For this to work, A lot of complexity was baked into the user-data script associated with the instance. It also meant keeping track of multiple AWS accounts (usually using the free-tier resources) and then possibly paying money if an EC2 instance was required after the free-tier ended. Often, there would be a separate testing environment which was ephemeral, that spun up an identical instance and cloud configuration.

My current approach of a single VM eliminates the need for AWS and a lot of complexity that comes along with it. For the configuration management part of it, I was confronted with the following questions:

How do I deal with configuration drift if manual changes are made on the instance while it is running?
Will it be possible to rebuild a single VM from scratch easily, and without much downtime?
If there will be multiple containers running on the instance, does it make sense to any container orchestration?
How much should be automated in CI if I am the only person deploying changes?
Should I depend on a container registry?

My approach to managing the single VM deployment

The questions above lead me to the following approach for configuration management when deploying to a single VM:

Caddy is the main webserver. It has a lot of great features including automatic HTTPs and some other great features that I talked about in a recent post.
For packages, add them to the VM and simply update the packages in cloud-init as I go, there is no extra boot logic other than installing packages.
For other manual changes, maintain a single bash script that is idempotent, so all changes are made in a single script and the script can be re-run when it is updated.
Run almost everything in Docker and use Systemd for service management including stopping and starting docker containers.
Use (self-hosted) Prometheus, Grafana for monitoring.
Don’t lean too much (or at all) on CI pipelines, run deploys locally.
To deploy and update individual services that are built using Docker, dump and copy the image directly to the VM instead of pushing it to a public registry.

The big shell script

I keep one repository named config-mgmt that has the following content:

Terraform for provisioning an instance, and configuring DNS in CloudFlare
A directory named files/, this has all of my OS configuration files like Systemd unit files, Caddy config files, and a single big shell script called bootstrap.
A shell script named configure that runs rsync to sync everything under files/ to the single VM and then after the sync runs the script named bootstrap.

The bootstrap script along with all files in files/ are rsync’d to the VM first. Then bootstrap is run which does all the little shell maintenance stuff like ensuring services are enabled, installing and configuring things that run on the VM, reloads SystemD, etc. The script ends up being around 500 lines of bash, a dozen or so simple functions that are called in sequence at the end of the script.

If I have a new project to deploy to my single VM I simply create a new config_ function, add it to the script and in most cases create a small bin/deploy shell script in the project’s repository that dumps and imports the docker container to the host.

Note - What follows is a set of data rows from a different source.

{"formula": "V₂AlC", "sg": "No. 160", "xc": "EV93", "theoretical E_gap [eV]": 0.00, "measured": "V2AlC (MAX phase, P63/mmc): band gap 0 eV (a metal, no gap)"}
{"formula": "SrAsH", "sg": "No. 160", "xc": "B1WC", "theoretical direct gap Eg,dir [eV]": 2.425, "median energy of optical excitations [eV]": 5.370}
{"formula": "I₂Br", "sg": "No. 5", "xc": "rev-vdW-DF2", "direction-averaged hole mass mh (harmonic mean) [mₑ]": 0.798}
{"formula": "Mn₇Ru", "sg": "No. 139", "xc": "r2SCAN meta-GGA", "remark": "not the ground state; doubtful", "density [g/cc]": 9.249, "average nearest-neighbor distance ⟨dNN⟩ [Å]": 2.445, "lattice parameter a [Å]": 3.521, "lattice parameter c [Å]": 14.07, "average distance from the Mn site to the atoms in its nearest-neighbour shell [Å]": 2.528}
{"formula": "Ti3V2C3N2", "sg": "I4/mmm", "xc": "r²SCAN+SOC", "remark": "doubtful: it includes the strain energy of another functional's geometry", "formation energy [eV per atom]": -1.22}
{"formula": "TiFeIrZn", "sg": "F-43m", "case": "spins parallel", "xc": "r2SCAN meta-GGA", "density of electronic states g(E) within roughly 0.4 eV on either side of the Fermi level [states/eV per atom]": 0.880, "spin polarization near the Fermi level [%]": -49.18, "max. atomic spin moment ms [μ_B]": 2.552}
{"formula": "C₄H₁₄Cl₂CoN₂O₆", "sg": "No. 14", "xc": "HISS", "direction-averaged hole mass mh (harmonic mean) [mₑ]": 2.293, "max. atomic spin moment ms [μ_B]": 2.728}
{"formula": "Hf₃ZrS₅Te₃", "sg": "No. 156", "xc": "r²SCAN+rVV10", "formation energy [eV per atom]": -1.53}
{"formula": "Nb₅Mn", "sg": "No. 123", "case": "ε_[100] = +1%, uniaxial", "xc": "r2SCAN meta-GGA", "average volume per atom [Å^3/atom]": 16.8}
{"formula": "Sc₃Pt₂Ga", "sg": "No. 71", "case": "-0.5% (010) biaxial strain", "xc": "SCAN+rVV10", "density of electronic states g(E) within roughly 0.2 eV on either side of the Fermi level [states/eV per atom]": 0.517}
{"formula": "CrHfCN", "sg": "No. 160", "xc": "DFT (PBEsol)", "remark": "not the ground state", "formation energy [eV per atom]": -0.84}
{"formula": "YRh₂GaGe", "sg": "No. 129", "case": "keeping the YRh₂GaSi lattice", "xc": "MACE-MPA-0 (machine-learned potential)", "elastic constant C44 [GPa]": 25.21, "VRH Poisson's ratio": 0.410, "longitudinal sound velocity vl (polycrystalline) [km s⁻¹]": 4.711, "transverse sound velocity vt of the polycrystalline aggregate [km s⁻¹]": 1.836, "θD from elastic constants [K]": 239.8}
{"formula": "CdSnAs2", "sg": "Pmm2", "xc": "DFT-LDA", "remark": "doubtful: it includes the strain energy of another functional's geometry", "energy relative to the I-42d ordering [meV per atom]": 24.20}
{"formula": "La₃LuSc₂O₉", "sg": "No. 156", "xc": "SevenNet-0 (machine-learned potential)", "remark": "without LO-TO splitting", "highest phonon wavenumber at q = 0 (without LO–TO splitting) [1/cm]": 687}
{"formula": "SiSe₂", "sg": "No. 72", "case": "at 2 gigapascals", "xc": "TASK", "median energy of optical excitations [eV]": 7.684}
{"formula": "C₂H₈IN", "sg": "No. 12", "xc": "HSE06+D3", "me* [mₑ]": 0.77}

{"compound": "complex of one oxygen vacancy and 2 additional hydrogen atoms near the boundary between an amorphous Al2O3 film and bixbyite-phase In2O3(001)", "system": "2.4 Å into the bixbyite In2O3 from interface 1", "method": "HSE06", "remark": "one site in one model; the passivant doesn't stay bonded at the defect; its depth differs with its charge; this method missed its lab check", "isotropic In-115 hyperfine coupling constant of the atom with the largest spin density, charge state +3 [MHz]": 2006.4}
{"compound": "interstitial H near the interface of amorphous HfO2 on amorphous InGaZnO4", "system": "5.4 Å into the amorphous InGaZnO4 from interface 2, bonded to 1 O at charge +1, bonded to 1 O at charge -1", "method": "HSE06", "remark": "one site in one model; the H stays a proton, with its electrons on the stack's own atoms; this method missed its lab check", "isotropic In-115 hyperfine coupling constant of the atom with the largest spin density, charge state 0 [MHz]": 5734.5}
{"compound": "an O vacancy near the interface of amorphous Al2O3 on amorphous InGaZnO4", "system": "1.5 Å into the amorphous InGaZnO4 from interface 1, at a site bonded to 1 Ga + 2 In", "method": "HSE06", "remark": "one site in one model; the carrier is trapped on other atoms nearby; this method missed its lab check", "isotropic In-115 hyperfine coupling constant of the atom with the largest spin density, charge state +1 [MHz]": 6196.1}
{"compound": "As vacancy near the Al2O3/cation-terminated In0.5Ga0.5As(001) interface", "system": "4.8 Å into the In0.5Ga0.5As from interface 2, the lower cation-terminated (001) face of In0.5Ga0.5As against Al2O3, at a site bonded to 2 Ga + 2 In", "method": "HSE06", "remark": "one site in one model; this method missed its lab check", "isotropic In-115 hyperfine coupling constant of the atom with the largest spin density, charge state 0 [MHz]": 4608.0}
{"compound": "an O vacancy near the interface of amorphous Al2O3 on amorphous In3GaZn2O8", "system": "1.4 Å into the amorphous In3GaZn2O8 from interface 2, at a site bonded to 1 Ga + 2 In + 1 Zn", "method": "HSE06", "remark": "one site in one model; this method missed its lab check", "isotropic In-115 hyperfine coupling constant of the atom with the largest spin density, charge state +1 [MHz]": 5701.8}
{"compound": "vacant O site near the boundary between non-crystalline HfO2 and non-crystalline InGa3Zn2O8", "system": "2.5 Å into the amorphous InGa3Zn2O8 from interface 1, at a site bonded to 2 Ga + 1 In", "method": "HSE06", "remark": "one site in one model; this method missed its lab check", "isotropic In-115 hyperfine coupling constant of the atom with the largest spin density, charge state +1 [MHz]": 7172.6}
{"compound": "O-deficient site (V_O) with added Cl close to the a-SiO2/a-InGaZnO4 interface", "system": "1.2 Å into the amorphous InGaZnO4 from interface 2", "method": "HSE06", "remark": "one site in one model; this method missed its lab check", "isotropic In-115 hyperfine coupling constant of the atom with the largest spin density, charge state 0 [MHz]": 9249.7}
{"compound": "vacant O site near the boundary between non-crystalline HfO2 and non-crystalline In3GaZn2O8", "system": "5.5 Å into the amorphous In3GaZn2O8 from interface 2, at a site bonded to 1 Ga + 1 In + 1 Zn", "method": "HSE06", "remark": "one site in one model; this method missed its lab check", "isotropic In-115 hyperfine coupling constant of the atom with the largest spin density, charge state +1 [MHz]": 2553.8}
{"compound": "In on As's site near the interface of Al2O3 on In-terminated InAs(001)", "system": "5.1 Å into the InAs from interface 1, the upper cation-terminated (001) face of InAs against Al2O3, at a site bonded to 4 In", "method": "HSE06", "remark": "one site in one model; this method missed its lab check", "isotropic In-115 hyperfine coupling constant of the atom with the largest spin density, charge state -1 [MHz]": -97.2}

Simulation summary

compound  space group  functional  colour CIELAB (L*)  colour CIELAB (a*)  colour CIELAB (b*)  colour CIELAB (C*)
Ta12Sn3As  Pmmm  r2SCAN meta-GGA  79  0.00  2  3
cubic Sc-Ti-Ni compound ScTiNi₄  F-43m  r2SCAN meta-GGA  85  4  7  8
tetragonal Ti-V-Mn-Co compound TiVMnCo  P4mm  r2SCAN meta-GGA  82  -1  0.00  1
orthorhombic rhenium phosphide (Re₂P)  Pnma  r2SCAN meta-GGA  78  0.00  2  2
tetragonal Sc-Ni-Pt compound ScNiPt₂  P4/mmm  r2SCAN meta-GGA  81  1  -2  2
tetragonal V-Ga-Al compound V₄GaAl₄  I4/mmm  r2SCAN meta-GGA  79  -2  2  3
Ca2Rh5ZnSi2  P4/mbm  r2SCAN meta-GGA  79  -1  12  12
tetragonal Y-Ru-Cu compound Y₅RuCu₄  P4/mmm  r2SCAN meta-GGA  74  0.00  9  9
tetragonal yttrium platinum germanide (YPt₆Ge)  P4/mmm  r2SCAN meta-GGA  79  1  -2  2
cubic Ti-V-W-Mn compound TiVWMn  F-43m  r2SCAN meta-GGA  82  -3  3  4
orthorhombic Zr-Cu-Sn compound ZrCuSn  Pnma  r2SCAN meta-GGA  73  1  -1  1
orthorhombic calcium silver silicide (Ca₂Ag₂Si)  Immm  r2SCAN meta-GGA  82  -1  5  5
orthorhombic Sr-Ag-Zn compound SrAgZn  Pnma  r2SCAN meta-GGA  86  -2  -1  3
Mn2Co2RhPtAl2  P-4m2  r2SCAN meta-GGA  75  -4  0.00  4
tetragonal Ti-Mn-Ru compound Ti₅MnRu₄  P4/mmm  r2SCAN meta-GGA  80  1  -2  2
orthorhombic La-Ag-In compound La₂Ag₂In₃  Cmcm  r2SCAN meta-GGA  79  -1  7  7
Cu4SiP10  R3m  r2SCAN meta-GGA  71  0.00  1  1
trigonal nickel copper antimonide (NiCuSb₂)  P-3m1  r2SCAN meta-GGA  85  2  8  8
cubic La-Y-Ag-Al compound LaYAgAl  F-43m  r2SCAN meta-GGA  76  2  -2  3
monoclinic Sr-Pd-Zn compound Sr₂Pd₃Zn₂  C2/m  r2SCAN meta-GGA  75  3  4  5
orthorhombic strontium rhodium oxide (SrRhO₃)  Cmcm  r2SCAN meta-GGA  60  1  -2  2
MgPd2ZnAl2  P-3m1  r2SCAN meta-GGA  82  0.00  -3  3
Lu2HfIr3  P4/mmm  r2SCAN meta-GGA  75  6  13  15
orthorhombic Ti-Co compound TiCo₅  Cmmm  r2SCAN meta-GGA  81  0.00  -2  3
First-principles data

YAuSn (P63mc), compare: structure | LDA against the same structure | energy in LDA above the lower structure in its try's report: 28 meV per atom
NiAl (P213), compare: structure | LDA against the same structure | energy in LDA above the lower structure in its try's report: 28 meV per atom
TlCuS (P4/nmm), compare: structure | LDA against the same structure | energy in LDA above the lower structure in its try's report: 18 meV per atom
sodium chromate (Na2CrO4) (Fd-3m), compare: structure | LDA against the same structure | energy in LDA above the lower structure in its try's report: 16 meV per atom
SnAuTb (P6_3mc), compare: structure | LDA against the same structure | energy in LDA above the lower structure in its try's report: 29 meV per atom
tungsten ditelluride (WTe2) (R-3m), compare: structure | LDA against the same structure | energy in LDA above the lower structure in its try's report: 25 meV per atom
LuSr2SbO6 (Fm-3m), compare: structure | LDA against the same structure | energy in LDA above the lower structure in its try's report: 50 meV per atom
sodium sulfide (Na2S) (P-62m), compare: structure | LDA against the same structure | energy in LDA above the lower structure in its try's report: 32 meV per atom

PBE+D3 gives P<sub>Se</sub> (site 2 of 3) in BiSb<sub>3</sub>Se<sub>3</sub>Te<sub>3</sub> (space group Cm, no. 8) (1 in 9) (remark: doubtful: it includes the strain energy of another functional's geometry) a substitution energy E<sub>sub</sub> of 1.29 eV.
PBE gives SiTa<sub>2</sub> (space group Fm-3m, no. 225) a unit-cell edge length a of 6.047 angstrom.
PBE predicts that the (11-20) surface plane of Mg<sub>4</sub>Se<sub>3</sub>Te (space group R3m, no. 160) (8.7 Å film) has a surface energy per unit area of 0.37 J/m2.
LDA gives the (001) surface of MoGe2 (space group Pnma) (17.1 Å film) a mean density of states in a window of roughly ±0.2 eV centred on E<sub>F</sub> of 0.317 states/eV per atom.
r2SCAN+rVV10 gives a sheet of MoSe<sub>4</sub>Ta (space group Cm, no. 8) (1 layer) a ΔE<sub>f</sub> of -0.75 eV atom⁻¹.
rev-vdW-DF2 predicts that neutral Te<sub>Nb</sub> in NbTe<sub>4</sub>W (space group P-6m2, no. 187) (24-atom cell) has a mean density of states in a window of roughly ±0.4 eV centred on E<sub>F</sub> of 0.410 states/eV per atom.
WC gives the (11-20) surface plane of AlBN<sub>2</sub> (space group P3m1, no. 156) (5.7 Å film) a conduction band minimum below the vacuum level of 2.67 eV.
PBE gives Cl<sub>4</sub>PtRb<sub>2</sub> (space group P4/mmm, no. 123) a calculated width of the largest electronic gap close to E<sub>F</sub> of 1.784 eV and a calculated electronic gap between occupied and empty levels of 1.784 eV.
PBE predicts that P<sub>S</sub> in S<sub>2</sub>Sn (space group I4<sub>1</sub>/amd, no. 141) (1 in 16) (remark: doubtful) has a calculated width of the largest electronic gap close to E<sub>F</sub> of 0.303 eV. In the lab, undoped S2Sn (hexagonal, P-3m1) shows a band gap of 2.22 eV (300 K).
PBEsol gives a sheet of Al<sub>2</sub>H<sub>2</sub>O<sub>3</sub>S (remark: doubtful) a conduction band minimum below the vacuum level of 1.24 eV.
PBEsol gives the (100) surface plane of MoSi<sub>4</sub>W (space group Cmmm, no. 65) (4.6 Å film) (remark: doubtful: it includes the strain energy of another functional's geometry) a surface energy per unit area of 2.48 J/m2.
HSE06@PBE gives the (010) surface plane of GeN<sub>4</sub>Si<sub>2</sub> (space group P2<sub>1</sub>/m, no. 11) (4.4 Å film) a calculated direct band gap of 2.022 eV.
r2SCAN on r2SCAN+rVV10 geometries gives one Ar atom in hydrogenated amorphous silicon carbonitride (SiCN:H) with 21% H (modelled as Si46N32C26H28) (at one cell's bottleneck, in a ring of 8 Si, 4 C and 4 N atoms, centred 1.57 Å from the nearest atom of the undisturbed glass, closest contact Ar to H 2.12 Å) (remark: not checked against measurements; the glass is a bond-switching model) a barrier to permeation (highest point of the easiest path through the glass, relative to the free gas) of 2.23 eV and a barrier to diffusion (highest point of the easiest path through the glass, relative to the lowest site) of 2.29 eV.
rev-vdW-DF2 on r2SCAN+rVV10 geometries gives one N2 molecule in amorphous hydrogenated silicon carbide (a-SiC:H) containing 42 at.% hydrogen (Si40C44H60 model) (closest guest–host pair N···H at 2.06 Å, in one cell's bottleneck centred 1.63 Å from the nearest atom of the glass without the guest) (remark: not checked against measurements; the glass is a bond-switching model; the top is approximate, as no saddle converged) a barrier to permeation (highest point of the easiest path through the glass, relative to the free gas) of 1.28 eV and a barrier to diffusion (highest point of the easiest path through the glass, relative to the lowest site) of 1.21 eV.
r2SCAN on r2SCAN+rVV10 geometries gives one Xe atom in non-crystalline SiO2 (closest guest–host pair Xe···O at 2.71 Å, in one cell's bottleneck, bounded by a ring of 7 Si plus 7 O and centred 2.19 Å from the nearest atom of the glass without the guest) (remark: not checked against measurements; a learned potential made the glass) a barrier to permeation (highest point of the easiest path through the glass, relative to the free gas) of 3.06 eV and a barrier to diffusion (highest point of the easiest path through the glass, relative to the lowest site) of 2.72 eV.
r2SCAN+rVV10 gives one HCl molecule in organosilicate glass (SiCOH) with two methyl groups to three Si (modelled as Si27C18O45H54) (at one cell's bottleneck, centred 2.34 Å from the nearest atom of the undisturbed glass, closest contact H to H 1.97 Å) (remark: not checked against measurements; the glass is a bond-switching model; one of the path's saddles is unconfirmed, so the barrier may be too low; a lower path may be missing; the top is approximate, as no saddle converged) a barrier to permeation (highest point of the easiest path through the glass, relative to the free gas) of -0.07 eV, a barrier to diffusion (highest point of the easiest path through the glass, relative to the lowest site) of 0.37 eV and a zero-point correction to the barrier to permeation of 0.03 eV.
DFT results

compound & space group & method & remark & ΔHf [eV atom⁻¹] \\
\hline
AlPS4 & I-4 & DFT (LDA) & - & -0.73 \\
tetragonal Co2STe & P-4m2, no. 115 & r2SCAN-L & - & -0.19 \\
monoclinic Ag4SSe3 & Pm, no. 6 & DFT (PBEsol) & - & -0.02 \\
tetragonal GeMoP & P4/nmm, no. 129 & DFT (r2SCAN) & - & -0.07 \\
rhombohedral CsRbS & R-3m, no. 166 & SCAN & doubtful: it includes the strain energy of another functional's geometry & -1.23 \\
rhombohedral Ag2Ga2SSe3 & R3m, no. 160 & DFT (LDA) & - & -0.06 \\
hexagonal BrHOSr & P6_3mc, no. 186 & DFT (LDA) & doubtful: it includes the strain energy of another functional's geometry & -2.30 \\
Lu2SiS & R-3m & DFT (LDA) & doubtful: it includes the strain energy of another functional's geometry & -1.38 \\
RhCu2Al3 & P-3m1 & DFT (PBEsol) & - & -0.53 \\
Ga2Al3N5 & R3m & DFT (PBEsol) & - & -1.10 \\
CoPdSi & F-43m & hybrid DFT (HSE06) & doubtful: it includes the strain energy of another functional's geometry & -0.24 \\
hexagonal AgCu3 & P-6m2, no. 187 & RPA@r2SCAN & - & 0.08 \\
K2ZrF6 & P-31m & hybrid DFT (HSE06) & - & -3.55 \\
cubic CaZrF6 & Fm-3m & RPA@r2SCAN & - & -3.99 \\
Cu3Ni4Ge2 & P-3m1 & MS0 & doubtful: it includes the strain energy of another functional's geometry & -0.16 \\
orthorhombic C4HfV3 & Pmm2, no. 25 & hybrid DFT (HSE06) & - & -0.07 \\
Within r²SCAN+rVV10, MgCdSi₂As₄ [I4̄] is found to have a shear modulus μ of 33 GPa and a Young's modulus (Y) of 85 GPa.
MgSc₂HfTe₆ [P3̄1m] was studied in r²SCANh, where its magnetic moment equals 0.0 μ_B/atom.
First-principles data

crystal	symmetry	theory	mean atomic volume [Å³ per atom]	experimental value
La$_3$Ti$_2$O$_4$N$_3$	I-4m2, tetragonal	HSE	13.2	-
LuTaO$_4$	P4/nbm, tetragonal	GGA-PBE	11.1	LuTaO4 (P2/c): volume 11.92 Å³/atom (diffraction)
CeRu5Al4	R-3m	r²SCAN	14.5	-
LaAu$_2$	Imma, orthorhombic	GGA-PBE	24.5	-
NaHf$_2$N$_3$	Immm, orthorhombic	r²SCAN	11.9	-
B20 MnSi	P2$_1$3, cubic	r²SCAN	11.8	volume 11.82 Å³/atom (diffraction)
Lu$_2$MgTiO$_6$	Pmc2$_1$, orthorhombic	r²SCANh	12.1	-
K$_2$RuS$_2$	Immm, orthorhombic	r²SCAN+rVV10	24.3	-
K2NiF5	P4/mmm	r²SCAN	16.0	-
P3O2I7	Pm	optB86b-vdW	37.0	-
ordered K$_{0.5}$Na$_{0.5}$H	P4/mmm, tetragonal	r²SCAN	18.9	-
ordered DyOI$_{0.5}$Br$_{0.5}$	Pmma, orthorhombic	GGA-PBE	25.8	-
KTl2(CO3)Cl	P63/mmc	r²SCAN+rVV10	19.5	-
Lu$_2$Mo$_2$Ni$_{15}$	R-3m, rhombohedral	r²SCAN	12.5	-
NiGe	P4/nmm, tetragonal	r²SCAN	13.0	NiGe (Pnma): volume 13.40 Å³/atom (diffraction)
CrReO4F2	P1	r²SCAN+U	12.3	-
Sr$_2$InTaO$_6$	I4/m, tetragonal	GGA-PBE	13.8	volume 13.68 Å³/atom (diffraction)
LuHfFe$_3$Co	R3m, rhombohedral	r²SCAN	14.9	-
Sm2CuIn3	Pmm2	r²SCAN	24.5	-
Cs$_2$ZrTe$_2$S	Cmcm, orthorhombic	GGA-PBE	44.2	-
AgBI$_4$	P-42c, tetragonal	r²SCAN+rVV10	36.5	-
CsHg$_2$Sb$_3$	Cmcm, orthorhombic	r²SCAN	35.0	-
Li$_2$BaSn	Fm-3m, cubic	r²SCAN	25.8	-
Ag$_3$Cu$_3$Mn$_2$O$_{10}$	P-1, triclinic	r²SCAN+U	12.5	-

Within r²SCAN+rVV10, Ag2HgSnTe3S (Cm) is found to have a ρ_calc of 6.44 g/cm3, an energy relative to competing phases of 46 meV/atom and a cohesive energy per atom of 2.81 eV/atom.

Using Docker and a single VM for side-projects

There is no Docker container orchestration in this setup, just a bunch of Systemd unit files for starting Docker containers with Caddy configurations to route traffic to them. I do however not run everything in Docker, on the VM I run the following services:

Prometheus for collecting node metrics and for scraping application metrics
Grafana for dashboarding
Self-hosted GoatCounter for web stats

Rebuilding my single VM from scratch

This is something that is important as you don’t want to create a “snowflake” that will be impossible to recreate. To make this work in Terraform I maintain a list of servers and an “active server”.

locals {
  servers       = ["lisa", "bart"]
  active_server = "lisa"
}

I can add a new server to the list to create a new one, and then switch the active to the new one I created which points all of the service DNS entries to it.